Last year’s effort was a disaster. I do realize these kids are college freshmen, but I was surprised at what a mess the presentations were. I decided it was probably my fault: they weren’t prepared and needed more guidance.
This year, I gave each group a sheet where I laid out what I wanted them to cover, how to break it up, and a couple starting points for doing their research. I figured it was bound to go better than last year. I was partially right. Some of the groups did an excellent job on their presentation. The groups that didn’t at least included some of what I wanted.
However, I’d say that the class really didn’t get much more out of this year’s presentation than last year. This leaves me wondering if I should scrap this approach to the project. However, I’d really like the students to have a better idea of what sort of areas they’re interested in when we start looking at schedules and they begin picking electives. I’m contemplating just giving them a list of web pages covered each subfield and having them write up a summary of their favorite two.

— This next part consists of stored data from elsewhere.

Simulation summary

crystal  symmetry  case  theory  remark  result
VReSi4  -  (100) film, about 8 Å thick ({001} on the underlying tetragonal axes)  DFT (PBEsol)  -  electron work function 4.50 eV
trigonal titanium indium nitride (Ti2InN3)  P-3m1  -  DFT (PBEsol)  -  lattice parameter a 3.067 angstrom; c 7.667 angstrom
In2SeS  P63mc  -  PBE+D3(BJ)  -  CBM effective mass 0.11 m0
rhombohedral Ta3Nb3CP5  R32  -  DFT (PBE)  doubtful: the cell and its end members may not have kept one structure  alloy formation enthalpy from the P-6m2 parent compounds TaNbC2 and TaNbP2 48.10 meV/atom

{"formula": "bare, unpassivated (110) RuAl", "case": "surface Ru atom (bonded to 6 Al and 4 Ru, and to C of the adsorbate; 0.1 Å above the adsorbate-free surface's top heavy atom; one of 2 alike) beside reacted Co(CO)3(NO) (split into C2CoNO3 (on Al and Ru) and CO (on Ru)), surface coverage 1.00 nm⁻²", "xc": "PBEsol ΔSCF on r2SCAN+rVV10 geometries", "remark": "its lab check passed, but had no case like this; other products may be lower", "core-level Ru 3d5/2 binding-energy shift (relative to the substrate's own line) [eV]": 0.36}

First-principles data

| Crystal | Space group | Method | Density of states at the Fermi level [per eV per atom] |
|---|---|---|---|
| LaRuPdGe2 | I-4m2, no. 119 | DFT-r2SCAN | 0.48 |
| Hf2ZrCo2Si3 | Cmcm, no. 63 | DFT-r2SCAN | 0.52 |
| ZnIn5S8 | F-43m, no. 216 | DFT-r2SCAN | 0.20 |
| Pd14PtSe | Amm2, no. 38 | DFT-r2SCAN | 1.32 |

Computed values

crystal  space group  theory  result
ScInS3  Cmc21  r²SCAN+rVV10  shear modulus G 20 GPa; E 51 GPa
Ca2Ga2S5  P-3m1, trigonal  HSE06  computed Eg 1.8 eV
| formula | space group | system | method | calculated band gap [eV] |
|---|---|---|---|---|
| intermetallic V2MoFe | Fm-3m | at the lattice parameters of V2CrFe | PBEsol | 0.0 |
| silver copper fluoride AgCuF6 | P312 | - | HISS | 3.3 |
DFT results

Calculations on NiHg4 (Im-3m) with DFT (r2SCAN) yield a density of states within about 0.4 eV of the Fermi level of 0.271 states/eV per atom.
Calculations on a substitutional Sn impurity at the Ge site (Sn_Ge) in GeO2 (Ima2) (doped with 12.5% tin) with DFT (r2SCAN) yield a calculated widest gap near the Fermi level of 4.042 eV and a calculated gap between filled and empty levels of 4.042 eV. Experimentally, undoped GeO2 (rutile, P42/mnm) has a band gap of 4.68 eV (10 K, optical absorption).
Calculations on the Sc3Ru2Ir(110) surface (P4/mmm) (film thickness 6.7 Å) with DFT (PBEsol) yield a density of states within about 0.2 eV of the Fermi level of 0.963 states/eV per atom.
With vdW-DF2, we obtain for a neutral Pt-on-Si antisite in Ti5Pt5Ge3Si2 (Imm2) (30-atom cell, from the pure elements) (remark: doubtful: it includes the strain energy of another functional's geometry) a defect formation energy of 2.10 eV.
Calculations on the MgLa3Zn4(10-10) surface (R-3m) (film thickness 5.8 Å) with DFT (r2SCAN) yield a mean distance to the nearest neighbour of 2.879 Å, a distance between the film's outermost nuclei of 4.431 Å and a shortest distance between two atoms of 2.736 Å.
Calculations on Ag2Zn2InGaS6 (P1) with HSEsol (remark: doubtful: it includes the strain energy of another functional's geometry) yield an energy of mixing from AgZnGaS3 and AgZnInS3 in the Cm structure of 1.789 meV/atom.
Calculations on the (110) surface of MgPtPdAl (F-43m) (13.1 Å film) with optB88-vdW yield a work function of 4.30 eV.
Calculations on the (11-20) surface of YScCu2Ga2 (P-3m1) (6.4 Å film) with HSE12 yield a work function of 4.16 eV.
With hybrid DFT (HSE06), we obtain for In3GaAl4Sb8 (Pm) a mean distance from Sb to its 4 nearest neighbours of 2.730 Å.
Calculations on Zr6MnSn2 (P-62m) with DFT (r2SCAN) yield a density of states within about 0.4 eV of the Fermi level of 0.961 states/eV per atom.
Calculations on a substitutional Ga impurity at the Nb site (Ga_Nb) in Cu3Nb2O8 (P-1) (on 1 of 4 sublattice sites) with DFT (PBEsol) (remark: not the ground state; doubtful: the moment doesn't fit the electron count, so bands are partly filled on this k-mesh) yield a density of states within about 0.4 eV of the Fermi level of 0.302 states/eV per atom, a spin polarisation near the Fermi level of 8.89 %, a net spin moment of the cell of 3.57 μB and a largest spin moment on one atom of 0.521 μB.
Calculations on Ru substituting for Cu in chalcopyrite CuAlSe2 (I-42d) (1 in 8) with DD-RSH-CAM yield a calculated widest gap near the Fermi level of 2.385 eV, a calculated gap between filled and empty levels of 2.385 eV, a net spin moment of the cell of 3 μB and a largest spin moment on one atom of 2.229 μB. Measurements on undoped CuAlSe2 (chalcopyrite, I-42d) find a band gap of 2.67 eV.
With DFT (PBEsol), we obtain for the In4AlN5(100) surface (I-4m2) (film thickness 5.1 Å) (remark: doubtful: the cells may differ in a second way, such as a distortion that only some of them made, so their differences needn't come from the stated change) a calculated smallest direct gap of 0.514 eV.
With HISS, we obtain for a substitutional K impurity at the La site (K_La) (3-fold site) in La7Pt2Te2 (Imm2) (on 1 of 21 sublattice sites) a density of states within about 0.4 eV of the Fermi level of 0.751 states/eV per atom.
With rVV10, we obtain for a substitutional S impurity at the Se site (S_Se) in HfSeTe (C2/m) (on 1 of 12 sublattice sites) a density of states within about 0.4 eV of the Fermi level of 0.178 states/eV per atom.
Calculations on Ta4CoSi (I422) with DFT (r2SCAN) yield an energy of formation of -0.43 eV per atom.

Simulation summary

InGa5P6 (P2), neutral Ga vacancy (site 3 of 3), 24-atom cell, from the pure elements; GGA-PBEsol; E_form: 4.0 eV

Compound & Symmetry & System & experimental value & Functional & Remark & Result \\
\hline
ordered W$_{0.5}$Mo$_{0.5}$GeSi & C2/m & - & - & optB86b-vdW & doubtful: it includes the strain energy of another functional's geometry & formation enthalpy -0.19 eV atom⁻¹ \\
W$_{2}$TeMoO$_{12}$ & Pmmm & - & - & PBEsol & - & atomic volume 13.7 Å^3/atom \\
ScInGaAlN4 & Pm & - & - & PET-OMat-S (machine-learned potential) & - & atomic volume 13.1 Å^3/atom \\
fcc metallic silver (110) surface & - & slab thickness = 7.2 Å & bulk Ag (Fm-3m): band gap = 0 eV (a metal, no gap) & PBEsol & - & computed bandgap energy 0.00 eV \\
MoSeTe & P3m1 & sheet, 4 layers & - & LDA & - & computed minimum direct band gap 0.786 eV \\
epsilon-cobalt monosilicide & - & manganese-on-cobalt substitution (Mn$_{Co}$), substituted fraction x = 1/16 & - & MACE-MPA-0 (machine-learned potential) & - & substitution energy 0.30 eV \\
RbLiS (100) surface & P4/nmm & slab thickness = 10.9 Å & - & PBEsol & - & EA 1.65 eV \\
TaWS$_{2}$Se$_{2}$ & P$\bar{6}$m2 & bismuth-on-tantalum substitution (Bi$_{Ta}$), dopant: Bi, 25% & - & PBE+D3(BJ) & - & unit cell dimension a 3.317 angstrom; cell parameter along the c axis 12.58 angstrom; ⟨d⟩ from the doped site to its 6 NNs 2.790 angstrom; relative change in volume per atom 3.429 % \\
Pt$_{6}$GeGaSi & P$\bar{6}$ & - & - & r2SCAN & - & atomic volume 15.1 Å^3/atom \\
MgHf$_{2}$N$_{3}$I & P4/mmm & - & - & PBEsol & doubtful: it includes the strain energy of another functional's geometry & formation enthalpy -1.42 eV atom⁻¹ \\
HgMnO3 & Pm-3m & Ag substituting for Hg, 25% Ag & - & r2SCAN & doubtful & electronic DOS in a window of about ±0.4 eV centered on the Fermi energy 0.333 states/eV per atom; spin polarisation near the Fermi level 0.58 % \\
Hf$_{3}$SeS$_{5}$ & P31m & isolated sheet, 1 monolayer & - & PBE+D3(BJ) & - & valence band maximum below the vacuum level 6.16 eV \\
wurtzite Si$_{0.5}$Ge$_{0.5}$ (11$\bar{2}$0) surface & - & H-terminated 7.9 Å slab & - & r2SCAN & - & valence band maximum below the vacuum level 4.96 eV \\
YScN$_{2}$ (100) surface & P4/nmm & slab thickness = 10.1 Å & - & SCAN & doubtful: it includes the strain energy of another functional's geometry & surface energy per unit area 2.40 J/m^2 \\
cubic KSF (110) surface & Fm$\bar{3}$m & slab thickness = 5.7 Å & - & r2SCAN & - & EA 0.81 eV \\
Mo$_{2}$WS$_{3}$Te$_{3}$ & - & isolated sheet & - & HSE06 & doubtful: it includes the strain energy of another functional's geometry & mixing energy relative to isostructural MoSTe and WSTe sheets -3.176 meV per atom \\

There are some rather practical implications in dealing with the problem this way. First, it means more grading for me. Second, it effectively eliminates two class periods worth of activities for me, and I’m not sure that I want to add anything in to replace them. I’m not a fan of filling up space just because, but when your class meets once a week 16 weeks, two weeks can have an impact. Finally, how can I be sure they are exposed to all of them and not just the first one that looks cool?
I hope that, if nothing else, the students are getting the idea of how frustrating it can be to watch someone else give a bad presentation.